→ Problem requirements
Only one stretch of the data is wanted: the line containing "local moment 0.83", the line containing "atomic volume 22.4", and every line between them, copied exactly.

→ Recorded data
★ ★ ★ ★ ★ ★ ★

crystal  symmetry  case  functional  remark  result  expt.
Br3Cs2I3Mo  Amm2  -  r2SCAN+rVV10  -  net spin moment 0.00 μ_B/atom  -
B3LuO6  R3  -  DFT-r2SCAN  -  K0 186 GPa  -
MgCoFeO4  Imma  -  DFT-HSE06  -  E_f -1.87 eV/atom  -
Cl8Mn3Na2  R-3m  compare: mixture  RPBE  -  V_RPBE 26.40 A^3/atom; ΔEf (RPBE) -1.346 eV/atom; maximum local magnetic moment (RPBE) 4.45 μB  volume = 24.19 Å³/atom (diffraction)
Mg3Se2Te  Imm2  -  an optimally tuned hybrid (PBE-based, with a spin-orbit correction)  -  calculated lowest direct band gap minus fundamental band gap from the optimally tuned hybrid 0.00 eV  -
Ca2FeSbO6  R3  -  r2SCAN+U  -  largest local moment 4.01 μB; magnetisation μ0M 0.00 T; energy gain of the FM state over the most stable alternative spin configuration -27 meV per magnetic atom  -
AsCl5  P-43m  -  DFT-r2SCAN  -  net spin moment 0.00 μ_B/atom  -
ClCuSb  P-3m1  -  DFT-HSE06  -  calculated lowest direct bandgap 1.73 eV  -
NaCrO2(SO4)  C2/m  -  r2SCAN+U  the magnetic order is undecided  largest local moment 0.83 μB; magnetisation μ0M 0.10 T; energy gain of the FM state over the most stable alternative spin configuration 0.0 meV per magnetic atom  -
K2MgMo2O8·2H2O  P-1  -  G0W0 with the Bethe-Salpeter equation (from r2SCAN)  -  calculated G0W0+BSE optical gap 4.66 eV; G0W0-BSE energy of the first direct exciton 4.72 eV; calculated excitonic binding energy entering the optical bandgap 2.80 eV  -
B2HgS4  R-3  -  DFT-HSE06  -  calculated lowest direct bandgap 3.89 eV  -
Au3KSe2  P-3m1  -  DFT-r2SCAN  -  ρ 7.65 g/cm3; signed distance to the hull of all other phases (positive above) 5 meV atom⁻¹; atomization energy per atom 3.17 eV/atom  -
BeCo4Fe3  Im-3m  -  DFT-PBE  -  net spin moment 1.71 μ_B/atom  -
CrHO2  Pca21  -  r2SCAN+rVV10  -  largest local moment 2.36 μB; magnetisation μ0M 0.00 T; energy gain of the FM state over the most stable alternative spin configuration -14 meV per magnetic atom  -
RuTh  Pnma  -  DFT-r2SCAN  -  atomic volume 22.4 A^3/atom  -
KS2Sm  R-3m  -  DFT-r2SCAN  4f moments left out  net spin moment 0.00 μ_B/atom  -
Se5SnY2  I4/mmm  -  r2SCAN+rVV10  -  atomic volume 24.2 A^3/atom  -
Cs2Sb2Si  Ibam  -  r2SCAN+rVV10  -  E_f -0.46 eV/atom  -
H6NiRb2  Fm-3m  -  DD-r2SCANH with spin-orbit coupling  -  calculated band gap 6.38 eV  -
Pt2VW  P4/mmm  -  DFT-r2SCAN  -  K0 274 GPa  -
AsBaLiP6  P21/m  -  DFT-r2SCAN  -  E_f -0.52 eV/atom  -
Ac2CuO6Sn  P21/c  -  r2SCAN+rVV10  -  ρ 9.06 g/cm3; signed distance to the hull of all other phases (positive above) -28 meV atom⁻¹; atomization energy per atom 5.92 eV/atom  -
Co2AuBe2  I4/mmm  -  DFT-r2SCAN  -  largest local moment 1.76 μB; magnetisation μ0M 0.69 T; abs(P(EF)) 63 %; energy gain of the FM state over the most stable alternative spin configuration 10.2 meV per magnetic atom  -
Li2BaSb2  I4/mmm  -  r2SCAN+rVV10  -  ρ 4.89 g/cm3; signed distance to the hull of all other phases (positive above) -31 meV atom⁻¹; atomization energy per atom 3.16 eV/atom  -
BaPtH6  R-3  -  r2SCAN+rVV10  -  E_f -0.47 eV/atom  -
N4Se2U3Zr  P-3m1  -  DFT-r2SCAN  the magnetic order is undecided  net spin moment 0.60 μ_B/atom  -
HfWO5  C2/c  -  DFT-HSE06  -  calculated band gap 4.19 eV  -
MgO9V8  C2/m  -  DFT-r2SCAN  -  net spin moment 0.00 μ_B/atom  -
CsPaSe3  Cmcm  -  r2SCAN+rVV10  -  atomic volume 33.4 A^3/atom  -
Ca2N4Y2Zn  I4/mmm  -  r2SCAN+rVV10  -  ρ 4.65 g/cm3; signed distance to the hull of all other phases (positive above) 24 meV atom⁻¹; atomization energy per atom 5.16 eV/atom  -
Ca3Cl2Fe2O5  Fmm2  -  DFT-r2SCAN  -  net spin moment 0.00 μ_B/atom  -
FeIK2O6  P-31c  -  DFT-r2SCAN  -  net spin moment 0.00 μ_B/atom  -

crystal	symmetry	functional	density of states within about 0.2 eV of the Fermi energy [states/eV per atom]
TiNiGe4	F222	r2SCAN+rVV10	0.493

Simulation summary

| Compound | Symmetry | Case | Method | Result |
|---|---|---|---|---|
| PbSeS | P4/nbm, No. 125 | 2/2 SL | HSE | calculated energy band gap 0.4 eV |
| Cd2Nb4TiZr | P-4m2, No. 115 | 1/1 SL | PBEsol+DMFT | calculated energy band gap 0.0 eV |
| CrNb5 | Cmmm, No. 65 | - | MACE-MPA-0 (machine-learned potential) | cell volume per atom 17 Å³ per atom |
| CsCl-type AlPd | - | - | r²SCAN | DOS near E_F (about ±0.4 eV) 0.302 states/eV per atom |
| SnPb2MgS4 | C2/m, No. 12 | - | HSE | formation energy -0.7 eV per atom |
| In3P2As | I-4m2, No. 119 | - | GFN1-xTB (tight binding) | stiffness matrix element C44 26.11 GPa; Poisson's ratio (Voigt–Reuss–Hill average) 0.349; H_V (empirical estimate) 3.149 GPa; longitudinal acoustic velocity (polycrystalline average) 4.278 km s⁻¹; transverse sound velocity v_t of the polycrystalline aggregate 2.058 km s⁻¹; Debye temperature derived from elastic moduli 229.5 K |
| Ir4NiCoSi4 | P-3m1, No. 164 | 2/2 SL | HSE | cell volume per atom 13 Å³ per atom |
| Nb2Mo2C3 | R-3m | 2 + 2 superlattice | r²SCAN | cell volume per atom 12 Å³ per atom |
| Ni2ZrSiGe | P4/mmm, No. 123 | 2/2 SL | r²SCAN | cell volume per atom 14 Å³ per atom |
| Pt3Ti2 | Cmcm, No. 63 | - | HSE | calculated energy band gap 0.0 eV |
| GaFeRuCr | F-43m, No. 216 | - | SevenNet-0 (machine-learned potential) | cell volume per atom 13 Å³ per atom |
| Cu5RhMoTa | Cm, No. 8 | 2/2 SL | HSE03 | DOS near E_F (about ±0.4 eV) 0.590 states/eV per atom |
| Compound | Symmetry | System | Method | Highest principal refractive index at 1550 nm |
|---|---|---|---|---|
| In5As3Se3 | Pmm2 | - | r²SCAN+rVV10 with the gap of HSE06, with independent particles | 3.03 |
| AgInSeS | I212121 | - | r²SCAN+rVV10 with the gap of HSE06, with independent particles | 2.67 |
| CuAlSnS4 | Imma | - | r²SCAN with the gap of HSE06, with independent particles | 2.83 |
| ordered InTe0.75S0.25 | P63mc | gap: G0W0, wavelength: 1550, height: 310 | r²SCAN+rVV10 with the gap of G0W0 from r²SCAN, with independent particles | 3.26 |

crystal; space group; case; lab value; functional; result
SrLa2S2F4; I4/mmm; +1% equibiaxial strain in (001); -; PBEsol; "E_strain 1.651 meV/atom; average of the two in-plane principal stresses (tension taken as positive) 1.487 GPa"
Ti2S; P63/mmc; -; Ti2S (Pnnm): volume 14.72 Å³/atom (diffraction); optB86b-vdW; mean atomic volume 15.8 A^3/atom
B2PSb; R3m; -; -; PET-OMAD-S (machine-learned potential); "average lattice thermal conductivity at 300 K 124.9 W m-1 K-1; κ_lat ⊥ c at 300 K 136.6 W m-1 K-1; lattice thermal conductivity parallel to c (300 K) 101.4 W m-1 K-1; directionally averaged lattice thermal conductivity at 300 K without isotope scattering 145.2 W m-1 K-1"
NbRh; P4/mmm; applied [100]–[001] shear of +3.6%; unstrained NbRh (L1_0, P4/mmm): band gap 0 eV (a metal, no gap); vdW-DF-cx; calculated electronic band gap 0.00 eV
Pb6S5; C2/m; +1% biaxial strain in the (001) plane; -; HISS; "E_strain 0.896 meV/atom; average of the two in-plane principal stresses (tension taken as positive) 0.524 GPa"
Nb7Pt; P4/mmm; -; -; PBEsol; mean atomic volume 17.2 A^3/atom
Y2RuNiZn; Imm2; +2% equibiaxial strain in (001); -; r²SCAN+rVV10; "N(E) within ~0.2 eV of E_F 0.673 states/eV per atom; E_strain 7.093 meV/atom; average of the two in-plane principal stresses (tension taken as positive) 2.817 GPa"
YCuMnGe2; I-4m2; -; -; HISS; "isotropic aggregate V_S 2.848 km s⁻¹; Debye temperature from elastic wave velocities 359.6 K"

DFT results

AM05 run on Ti2P [P-62m] finished: average DOS within approximately ±0.2 eV of the Fermi level = 0.849 states/eV per atom
GW (G0W0@PBEsol) run on 4H-SiC, at p = 5 GPa finished: calculated band gap = 3.08 eV [experiment: SiC (4H polytype, P63mc) at ambient pressure: band gap 3.26 eV]
PBE+rVV10L run on 1T-HfSe2 [P-3m1], +2% biaxial strain in the (0001) plane finished: ΔE vs. the undeformed cell = 8.130 meV atom⁻¹, mean in-plane normal stress in the tension-positive convention = 2.486 GPa
MACE-MPA-0 (machine-learned potential) run on NiPd3Ge4 [Pm], +2.4% biaxial strain in the (001) plane, other dimensions held finished: ΔE vs. the undeformed cell = 13.34 meV atom⁻¹, mean in-plane normal stress in the tension-positive convention = 5.300 GPa
LDA run on rhombohedral TiBaO3 finished: calculated band gap = 2.54 eV [experiment: TiBaO3 (P4mm): band gap 3.25 eV]
PBE run on rhombohedral Sn2NiPtHf2 [R3m, no. 160], (0001) plane strained biaxially by +0.75% finished: calculated band gap = 0.63 eV
revTPSS run on rhombohedral NiGaO3 [R-3, no. 148] (remark: not the ground state; doubtful: it includes the strain energy of another functional's geometry) finished: ΔEf = -1.24 eV/atom
PBEsol run on rhombohedral InYO3 [R3c, no. 161] (remark: without LO-TO splitting) finished: ω_max(Γ) = 578 cm^-1 [experiment: InYO3 (P63cm): highest zone-centre phonon 611 cm⁻¹ (powder, 295 K, Raman)]
PBEsol run on tetragonal ZnMg3O4 [P4/mmm, no. 123] finished: average volume per atom = 9.5 Å3/atom
PBEsol run on hexagonal Pb2W [P6222, no. 180], (0001) plane strained biaxially by +2% finished: average volume per atom = 22.2 Å3/atom
r²SCAN run on SrGa2P2 [P63/mmc] finished: calculated band gap = 0.36 eV
PBE run on tetragonal SnFe2Er2 [P4/mbm, no. 127] finished: lattice parameter a = 7.019 angstrom, c-axis lattice parameter = 4.102 angstrom
r²SCAN run on rhombohedral Ni3PtSi4 [R3, no. 146] finished: average DOS within approximately ±0.2 eV of the Fermi level = 0.348 states/eV per atom
PW91 run on hexagonal ZrN [P63/mmc, no. 194] finished: average DOS within approximately ±0.2 eV of the Fermi level = 0.277 states/eV per atom
GFN1-xTB (tight binding) run on 4H-Ge [P63/mmc, no. 194], (10-10) plane strained biaxially by -1.5% finished: average volume per atom = 24.0 Å3/atom [experiment: unstrained Ge (Fd-3m): volume 22.63 Å³/atom (298 K, diffraction)]
PBE run on Ruddlesden-Popper Sr2SnO4 [I4/mmm], -2.4% biaxial strain in the (100) plane finished: calculated band gap = 3.22 eV [experiment: unstrained Sr2SnO4 (Cmce): optical gap 4.6 eV (roughly, at an unstated temperature, by optical absorption)]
Crystal & Space group & System & Theory & Remark & Surface energy γ [J m-2] & experimental value \\
\hline
rock-salt CsCl & Fm-3m & (110) surface, 14.6 Å film & PBEsol & - & 0.2 & - \\
tetraindium tritelluride (In4Te3) & R-3m & (10-11) face, 3.7 Å thick & r2SCAN & doubtful: it includes the strain energy of another functional's geometry & 0.4 & - \\
CoAl6 & C2/m & (1 0 0) face, 4.3 Å thick & r2SCAN & doubtful: it includes the strain energy of another functional's geometry & 1.3 & - \\
Mo & Im-3m & (001) surface, 9.5 Å film & LDA & doubtful: it includes the strain energy of another functional's geometry & 3.6 & Mo (Im-3m): mean surface energy = 1.96 J/m² (at melting point) \\
Au & Fm-3m & (001) surface, 6.1 Å film & PET-OMAD-S (machine-learned potential) & - & 1.2 & Au (Fm-3m): mean surface energy = 1.41 J/m² (near melting point) \\
Na2LiSn & P63/mmc & (10-10) face, 13.0 Å thick & LDA & doubtful: it includes the strain energy of another functional's geometry & 0.5 & - \\
Ni3Sn2Sb2 & C2/m & (0 0 1) face, 15.4 Å thick & PET-OMat-S (machine-learned potential) & - & 0.7 & - \\
potassium fluoride (KF) & Fm-3m & (1 1 0) face, 5.6 Å thick & PW91 & doubtful: it includes the strain energy of another functional's geometry & 0.4 & - \\
CuP2 & P21/c & (110) surface, 10.6 Å film & PBEsol & - & 0.8 & - \\
Ga2AlNP2 & P3m1 & (11-20) face, 3.6 Å thick & PBEsol & - & 0.5 & - \\
YHg & Pm-3m & (1 1 0) face, 13.0 Å thick & optB88-vdW & doubtful: it includes the strain energy of another functional's geometry & 1.0 & - \\
HfNi2Si2 & I4/mmm & (100) surface, 7.5 Å film & SevenNet-l3i5 (machine-learned potential) & - & 1.7 & - \\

★ ★ ★ ★ ★ ★ ★

→ Answer section
NaCrO2(SO4)  C2/m  -  r2SCAN+U  the magnetic order is undecided  largest local moment 0.83 μB; magnetisation μ0M 0.10 T; energy gain of the FM state over the most stable alternative spin configuration 0.0 meV per magnetic atom  -
K2MgMo2O8·2H2O  P-1  -  G0W0 with the Bethe-Salpeter equation (from r2SCAN)  -  calculated G0W0+BSE optical gap 4.66 eV; G0W0-BSE energy of the first direct exciton 4.72 eV; calculated excitonic binding energy entering the optical bandgap 2.80 eV  -
B2HgS4  R-3  -  DFT-HSE06  -  calculated lowest direct bandgap 3.89 eV  -
Au3KSe2  P-3m1  -  DFT-r2SCAN  -  ρ 7.65 g/cm3; signed distance to the hull of all other phases (positive above) 5 meV atom⁻¹; atomization energy per atom 3.17 eV/atom  -
BeCo4Fe3  Im-3m  -  DFT-PBE  -  net spin moment 1.71 μ_B/atom  -
CrHO2  Pca21  -  r2SCAN+rVV10  -  largest local moment 2.36 μB; magnetisation μ0M 0.00 T; energy gain of the FM state over the most stable alternative spin configuration -14 meV per magnetic atom  -
RuTh  Pnma  -  DFT-r2SCAN  -  atomic volume 22.4 A^3/atom  -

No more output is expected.